» **Action item**
Could you copy the whole listing below exactly as written?

» **Exercise inputs**

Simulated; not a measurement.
{"formula": "Ba2PdBr6", "space_group": "P2_1/c", "property": "refractive index and optical absorption", "method": {"name": "r²SCAN+rVV10 by independent particles, moved to HSE06's gap, without excitons, local fields, phonons or spin–orbit coupling", "program": "dft", "known_error": "In our tests on 54 crystals with direct gaps over 1.2 eV, it missed the refractive index measured below the gap by 3% on average, while Abbe numbers were about a quarter too high, and absorption near the edge was often only half the measured."}, "notes": ["The onsets share the error of HSE06's gap. In our tests on nine compounds of Pd, Pt or Ir without moments, none an oxide, fluoride or chloride, HSE06 missed the measured gap by 0.3 eV on average, either way.", "The remaining notes are on the crystal's structure and ground state.", "In our tests on compounds of Rh, Ir, Pd, Pt or Au with oxygen or a halogen, the gap in r²SCAN+rVV10 was typically 30 to 50% narrower than HSE06's, which may itself be too wide."], "values": {"refractive_index_at_long_wavelengths": 2.01, "electronic_permittivity": 4.05, "refractive_index_at_589_nm": 2.16, "refractive_index_at_589_nm_by_polarisation": {"along b": 2.03, "at 14° from a": 2.12, "at 48° from c": 2.32}, "birefringence_at_long_wavelengths": 0.174, "birefringence_at_589_nm": 0.29, "abbe_number": null, "onset_of_direct_absorption_at_1_per_μm_eV": 2.36, "onset_above_band_gap_eV": 0.05, "onset_of_direct_absorption_at_10_per_μm_eV": 2.42, "direct_absorption_at_589_nm_per_μm": 0, "efficiency_of_an_ideal_solar_cell_0.5_μm_thick_by_direct_absorption_percent": 9.0}, "structure": {"cell": {"a": 6.491, "b": 8.981, "c": 11.861, "beta": 123.39}, "sites": [["Ba", "4e", 0.1668, 0.1223, 0.7369], ["Pd", "2a", 0, 0, 0], ["Br", "4e", 0.1312, 0.1617, 0.4506], ["Br", "4e", 0.2785, 0.6469, 0.4597], ["Br", "4e", 0.3303, 0.0128, 0.241]], "relaxed_in": "r²SCAN+rVV10", "starting_structure": "a calculated one from the Alexandria database"}, "ground_state": {"method": "r²SCAN+rVV10", "program": "dft", "energy_above_hull_meV_per_atom": 21, "magnetic_order": "none"}, "notes_on_the_results": {"notes": ["Every transition is moved up by 1.07 eV, which makes the least direct gap 2.33 eV, as in HSE06. That is also its band gap, to within 0.02 eV.", "The transition across r²SCAN+rVV10's least direct gap, at Γ, is forbidden or nearly so: its Kane energy 2|p|²/m is under 0.01 eV. No transition at that point up to 3.0 eV higher has a mean Kane energy of 1 eV. But absorption is strong just above that gap, so the transition across the least direct gap doesn't describe the edge.", "The polarisations' onsets lie close together: their spread, from where one reaches 1 per μm to where all do, is 0.02 eV.", "Up to 9 eV, the mean ε₂, smoothed by 0.1 eV, has 5 peaks, of which the lowest in energy and the most prominent are 1.2 at 2.5 eV, 3.2 at 3.6 eV, 2.8 at 5.7 eV and 5.5 at 8.3 eV.", "The mean index doesn't rise from 656 nm to 486, where it is 2.11 and 1.83, so it has no Abbe number.", "Sunlight (AM1.5G) offers 8.8 mA/cm² above the band gap of 2.31 eV, of which a film 500 nm thick on a mirror, with no reflection at its front, absorbs 4.9. With only the radiative loss of a perfect absorber with that gap, a film's efficiency would be 9.0%."]}, "run_times": {"this_property": ["HSE06 single point with band energies (18 atoms, 36 k-points, bands at 7 k-points): 36 s on 32 vCPUs (Intel Xeon).", "r²SCAN+rVV10 single point with independent-particle optics (18 atoms, 36 k-points, 18-point k-mesh for the optics, 210 bands, k·p interpolation between the k-points): 61 s on 16 vCPUs (Intel Xeon).", "r²SCAN+rVV10 single point with independent-particle optics (18 atoms, 36 k-points, 1 k-point for the optics, 60 empty bands): 26 s on 16 vCPUs (Intel Xeon).", "Together these used 42 vCPU-minutes."]}}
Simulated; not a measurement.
{"title": "Electromigration barriers: the Al antisite with a vacancy in Al2Ti", "crystal": {"formula": "Al2Ti", "structure": "space group Cmmm", "space group": "Cmmm (65)", "r²SCAN conventional cell's edges in Å, and its angles": [3.914, 12.075, 3.991, 90.0, 90.0, 90.0]}, "method": "Plane-wave PAW DFT in our DFT code, in a periodic cell of 144 sites, at the perfect crystal's lattice at 0 K, with no spin–orbit coupling or zero-point energy. The learned potential PET-MAD proposed the starting structures, and gives none of the values. Structures and vibrations are r²SCAN's, without spin, with 0.25 eV of Gaussian smearing and k-points about 0.22 Å⁻¹ apart. Energies are single points on an interpolated mesh that is three times as fine, extrapolated from 0.15 eV of smearing to none, each with a search for lower electronic and magnetic states at 0.40 Å⁻¹. PBEsol and RPBE take those structures, scaled to their own volumes of the crystal. The smooth cutoff's middle is 360 eV in r²SCAN and 360 eV in the others. Each energy is corrected to zero pressure, by r²SCAN's stress and bulk modulus. In our usual cell, of 96 sites, the defect came too near its own image, so the whole search was repeated in this wider one. The runs below include every cell's, and our tests of size began from the usual cells. The chemical potentials, and the isolated defects of its binding energy, come from a bulk cell of 96 sites.", "lab_check": "This method missed its lab check. The main method differed from the measured values of 12 energies of vacancies' formation and migration by 13% on average; 5 elements' activation energies of self-diffusion by 3% on average; 5 elements' diffusion coefficients at high temperatures by a factor of 6.9 on average (all too low); 7 tracers' activation energies in compounds by 25% on average (5 too 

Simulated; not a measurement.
{"material": "amorphous Hf₀.₉Zr₀.₁O₁.₇₁N₀.₁₉ on Si", "family": "amorphous insulators on silicon, germanium and other cubic channels", "design": {"channel": "Si", "host": "Hf", "guest": "Zr", "share": 0.1, "nitrogen": 0.1}, "what": "one periodic stack of amorphous Hf₀.₉Zr₀.₁O₁.₇₁N₀.₁₉ and Si(001), with two interfaces", "formula": "Hf35Zr4N10O79Si88", "method": "A stack is periodic, with two abrupt interfaces on Si(001), and has no native oxide, interlayer, hydrogen or fixed charge. The insulator has just enough extra anions to take the electrons of the faces' cut bonds. The insulator was melted and quenched between the faces by the learned potential PET-MAD, with every mass set to 25 u, under restraints that keep the channel whole, its back bonds free of anions, the anions apart and the film unpolarised. Then r²SCAN relaxed it for up to about eight steps at one k-point, with the channel's inner planes held, and lined up the two sides by the potentials at their atoms. The insulator's edges are medians over 6 cells of the glass alone, which PET-MAD quenched and r²SCAN relaxed. They are from PBE0 with 1/ε∞ of exact exchange, in one snapshot of PET-MAD's zero-point and 300 K vibrations. The channel's edges are HSE06's at r²SCAN's lattice, with the valence edge raised as spin–orbit coupling raises r²SCAN's. The code is our DFT code, but for the channel's lattice and spin–orbit shift and the glass's ε∞, which are VASP's.", "check_against_measurements": {"summary": "This method failed its check, against internal photoemission from one group on 12 channels and photoemission from seven groups on silicon. Between channels, a change in the insulator's conduction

» **Output for this task**
Simulated; not a measurement.
{"formula": "Ba2PdBr6", "space_group": "P2_1/c", "property": "refractive index and optical absorption", "method": {"name": "r²SCAN+rVV10 by independent particles, moved to HSE06's gap, without excitons, local fields, phonons or spin–orbit coupling", "program": "dft", "known_error": "In our tests on 54 crystals with direct gaps over 1.2 eV, it missed the refractive index measured below the gap by 3% on average, while Abbe numbers were about a quarter too high, and absorption near the edge was often only half the measured."}, "notes": ["The onsets share the error of HSE06's gap. In our tests on nine compounds of Pd, Pt or Ir without moments, none an oxide, fluoride or chloride, HSE06 missed the measured gap by 0.3 eV on average, either way.", "The remaining notes are on the crystal's structure and ground state.", "In our tests on compounds of Rh, Ir, Pd, Pt or Au with oxygen or a halogen, the gap in r²SCAN+rVV10 was typically 30 to 50% narrower than HSE06's, which may itself be too wide."], "values": {"refractive_index_at_long_wavelengths": 2.01, "electronic_permittivity": 4.05, "refractive_index_at_589_nm": 2.16, "refractive_index_at_589_nm_by_polarisation": {"along b": 2.03, "at 14° from a": 2.12, "at 48° from c": 2.32}, "birefringence_at_long_wavelengths": 0.174, "birefringence_at_589_nm": 0.29, "abbe_number": null, "onset_of_direct_absorption_at_1_per_μm_eV": 2.36, "onset_above_band_gap_eV": 0.05, "onset_of_direct_absorption_at_10_per_μm_eV": 2.42, "direct_absorption_at_589_nm_per_μm": 0, "efficiency_of_an_ideal_solar_cell_0.5_μm_thick_by_direct_absorption_percent": 9.0}, "structure": {"cell": {"a": 6.491, "b": 8.981, "c": 11.861, "beta": 123.39}, "sites": [["Ba", "4e", 0.1668, 0.1223, 0.7369], ["Pd", "2a", 0, 0, 0], ["Br", "4e", 0.1312, 0.1617, 0.4506], ["Br", "4e", 0.2785, 0.6469, 0.4597], ["Br", "4e", 0.3303, 0.0128, 0.241]], "relaxed_in": "r²SCAN+rVV10", "starting_structure": "a calculated one from the Alexandria database"}, "ground_state": {"method": "r²SCAN+rVV10", "program": "dft", "energy_above_hull_meV_per_atom": 21, "magnetic_order": "none"}, "notes_on_the_results": {"notes": ["Every transition is moved up by 1.07 eV, which makes the least direct gap 2.33 eV, as in HSE06. That is also its band gap, to within 0.02 eV.", "The transition across r²SCAN+rVV10's least direct gap, at Γ, is forbidden or nearly so: its Kane energy 2|p|²/m is under 0.01 eV. No transition at that point up to 3.0 eV higher has a mean Kane energy of 1 eV. But absorption is strong just above that gap, so the transition across the least direct gap doesn't describe the edge.", "The polarisations' onsets lie close together: their spread, from where one reaches 1 per μm to where all do, is 0.02 eV.", "Up to 9 eV, the mean ε₂, smoothed by 0.1 eV, has 5 peaks, of which the lowest in energy and the most prominent are 1.2 at 2.5 eV, 3.2 at 3.6 eV, 2.8 at 5.7 eV and 5.5 at 8.3 eV.", "The mean index doesn't rise from 656 nm to 486, where it is 2.11 and 1.83, so it has no Abbe number.", "Sunlight (AM1.5G) offers 8.8 mA/cm² above the band gap of 2.31 eV, of which a film 500 nm thick on a mirror, with no reflection at its front, absorbs 4.9. With only the radiative loss of a perfect absorber with that gap, a film's efficiency would be 9.0%."]}, "run_times": {"this_property": ["HSE06 single point with band energies (18 atoms, 36 k-points, bands at 7 k-points): 36 s on 32 vCPUs (Intel Xeon).", "r²SCAN+rVV10 single point with independent-particle optics (18 atoms, 36 k-points, 18-point k-mesh for the optics, 210 bands, k·p interpolation between the k-points): 61 s on 16 vCPUs (Intel Xeon).", "r²SCAN+rVV10 single point with independent-particle optics (18 atoms, 36 k-points, 1 k-point for the optics, 60 empty bands): 26 s on 16 vCPUs (Intel Xeon).", "Together these used 42 vCPU-minutes."]}}
Simulated; not a measurement.
{"title": "Electromigration barriers: the Al antisite with a vacancy in Al2Ti", "crystal": {"formula": "Al2Ti", "structure": "space group Cmmm", "space group": "Cmmm (65)", "r²SCAN conventional cell's edges in Å, and its angles": [3.914, 12.075, 3.991, 90.0, 90.0, 90.0]}, "method": "Plane-wave PAW DFT in our DFT code, in a periodic cell of 144 sites, at the perfect crystal's lattice at 0 K, with no spin–orbit coupling or zero-point energy. The learned potential PET-MAD proposed the starting structures, and gives none of the values. Structures and vibrations are r²SCAN's, without spin, with 0.25 eV of Gaussian smearing and k-points about 0.22 Å⁻¹ apart. Energies are single points on an interpolated mesh that is three times as fine, extrapolated from 0.15 eV of smearing to none, each with a search for lower electronic and magnetic states at 0.40 Å⁻¹. PBEsol and RPBE take those structures, scaled to their own volumes of the crystal. The smooth cutoff's middle is 360 eV in r²SCAN and 360 eV in the others. Each energy is corrected to zero pressure, by r²SCAN's stress and bulk modulus. In our usual cell, of 96 sites, the defect came too near its own image, so the whole search was repeated in this wider one. The runs below include every cell's, and our tests of size began from the usual cells. The chemical potentials, and the isolated defects of its binding energy, come from a bulk cell of 96 sites.", "lab_check": "This method missed its lab check. The main method differed from the measured values of 12 energies of vacancies' formation and migration by 13% on average; 5 elements' activation energies of self-diffusion by 3% on average; 5 elements' diffusion coefficients at high temperatures by a factor of 6.9 on average (all too low); 7 tracers' activation energies in compounds by 25% on average (5 too 

Simulated; not a measurement.
{"material": "amorphous Hf₀.₉Zr₀.₁O₁.₇₁N₀.₁₉ on Si", "family": "amorphous insulators on silicon, germanium and other cubic channels", "design": {"channel": "Si", "host": "Hf", "guest": "Zr", "share": 0.1, "nitrogen": 0.1}, "what": "one periodic stack of amorphous Hf₀.₉Zr₀.₁O₁.₇₁N₀.₁₉ and Si(001), with two interfaces", "formula": "Hf35Zr4N10O79Si88", "method": "A stack is periodic, with two abrupt interfaces on Si(001), and has no native oxide, interlayer, hydrogen or fixed charge. The insulator has just enough extra anions to take the electrons of the faces' cut bonds. The insulator was melted and quenched between the faces by the learned potential PET-MAD, with every mass set to 25 u, under restraints that keep the channel whole, its back bonds free of anions, the anions apart and the film unpolarised. Then r²SCAN relaxed it for up to about eight steps at one k-point, with the channel's inner planes held, and lined up the two sides by the potentials at their atoms. The insulator's edges are medians over 6 cells of the glass alone, which PET-MAD quenched and r²SCAN relaxed. They are from PBE0 with 1/ε∞ of exact exchange, in one snapshot of PET-MAD's zero-point and 300 K vibrations. The channel's edges are HSE06's at r²SCAN's lattice, with the valence edge raised as spin–orbit coupling raises r²SCAN's. The code is our DFT code, but for the channel's lattice and spin–orbit shift and the glass's ε∞, which are VASP's.", "check_against_measurements": {"summary": "This method failed its check, against internal photoemission from one group on 12 channels and photoemission from seven groups on silicon. Between channels, a change in the insulator's conduction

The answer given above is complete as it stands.